I think part of the problem here is that HTTP has spawned a number of use cases larger than any of us can contemplate at once. This is much broader than the general "web app" or "information browsing" use cases for which the HTTPS case is really important. "Ban HTTP" means banning all of these cases. It's very difficult to convince anyone that all use cases have really been genuinely considered on neutral grounds, and much easier to make the decision first and then pretend that workarounds are enough when a new use case is presented.



> In a big organization, a caching HTTP proxy server would provide the caching benefit, where an HTTPS-only Internet cannot.

Why? HTTPS proxies aren't exactly unheard of, and organizations are already rolling out their own CAs anyway.


Implementing your suggestion would make things very convoluted when it all works perfectly already.

When I'm at work and want to access my online banking securely, I don't want my organization's proxy cache to MITM me. So I choose not to use my organization's MITM CA.

When I'm at work and am working on testing my reproducible server deployment, I really want to use my organization's caching proxy server so that I can download packages at 1 or 10 Gbit instead of the much lower speed of my organization's shared Internet connection.

This is very easily done right now: I use HTTPS for my online banking, and HTTP for my distribution package downloads. Everything points at my organization's proxy server, but no other special arrangements are required.

You're telling me that my organization has to roll out its own CA, implement HTTPS MITM caching, and I have to add the CA in my test deployment, all for what? So my organization can MITM my online banking, or that my organization's MITM proxy is now an additional attack surface for my online banking?

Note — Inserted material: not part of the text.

Calculated properties

compound & symmetry & functional & average electron effective mass [m_e] \\
\hline
Pb2AlTaO6 & Fm-3m & mBJ & 0.32 \\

Sure, there are technical ways round this, but it involves jumping through hoops for no privacy gain. As I've pointed out elsewhere, downloading distribution packages over HTTPS offers no real privacy benefit since what users are downloading can be inferred from download sizes anyway.

Again: all I'm saying is that there are valid use cases for the current status quo.


This might sound like a stupid question, but unless I am grossly under-informed, with HTTPS, all a proxy server can do is forward the connection and the data. The proxy could not see the URL(s) being requested, so caching is not going to work. Or is it?


The proxy can MITM the connection, as long as the browser accepts the proxy's certificate. Corporate environments tend to have their own CA infrastructure, so this isn't much of a problem for them.


> Corporate environments tend to have their own CA infrastructure, so this isn't much of a problem for them.

That's a very broad statement. Some corporate environments certainly do, and so this isn't much of a problem for them. But some corporate environments certainly do not, and so this is a problem for them. What you're essentially doing here is requiring that all corporate environments that don't currently have a CA infrastructure deploy one instead of using HTTP caching that works today. You're positively encouraging CA MITMing here.


>You're positively encouraging CA MITMing here.

Internal to a business that is already MitMing everything, yes. Is that strange?